YOUR OBJECTIVE:
Search the data below for lines that include the word "plane" and state how many there are, nothing else.

INPUT MATERIAL:
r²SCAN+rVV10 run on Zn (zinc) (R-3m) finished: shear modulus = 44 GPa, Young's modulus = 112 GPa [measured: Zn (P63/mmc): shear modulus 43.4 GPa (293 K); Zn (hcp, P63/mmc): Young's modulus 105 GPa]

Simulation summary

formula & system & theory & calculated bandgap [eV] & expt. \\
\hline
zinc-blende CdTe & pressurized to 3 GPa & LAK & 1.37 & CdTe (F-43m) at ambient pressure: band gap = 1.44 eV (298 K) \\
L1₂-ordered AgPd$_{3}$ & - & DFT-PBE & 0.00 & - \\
* * *
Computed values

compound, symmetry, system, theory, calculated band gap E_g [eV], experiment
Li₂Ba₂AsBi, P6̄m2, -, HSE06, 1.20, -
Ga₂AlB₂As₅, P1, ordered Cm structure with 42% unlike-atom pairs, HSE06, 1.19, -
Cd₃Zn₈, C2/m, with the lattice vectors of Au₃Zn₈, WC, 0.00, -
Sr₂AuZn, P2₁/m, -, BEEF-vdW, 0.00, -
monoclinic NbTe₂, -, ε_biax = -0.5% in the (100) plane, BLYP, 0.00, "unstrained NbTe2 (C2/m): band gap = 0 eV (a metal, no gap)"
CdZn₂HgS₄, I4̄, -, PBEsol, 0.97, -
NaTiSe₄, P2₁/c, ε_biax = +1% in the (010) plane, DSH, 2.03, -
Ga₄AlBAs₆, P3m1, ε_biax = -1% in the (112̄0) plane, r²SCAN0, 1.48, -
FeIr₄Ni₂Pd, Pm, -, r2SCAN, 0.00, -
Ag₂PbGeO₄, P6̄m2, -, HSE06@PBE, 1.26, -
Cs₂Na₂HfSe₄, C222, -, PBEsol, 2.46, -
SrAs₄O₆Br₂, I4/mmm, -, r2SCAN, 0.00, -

RESULT OF THE EXERCISE:
3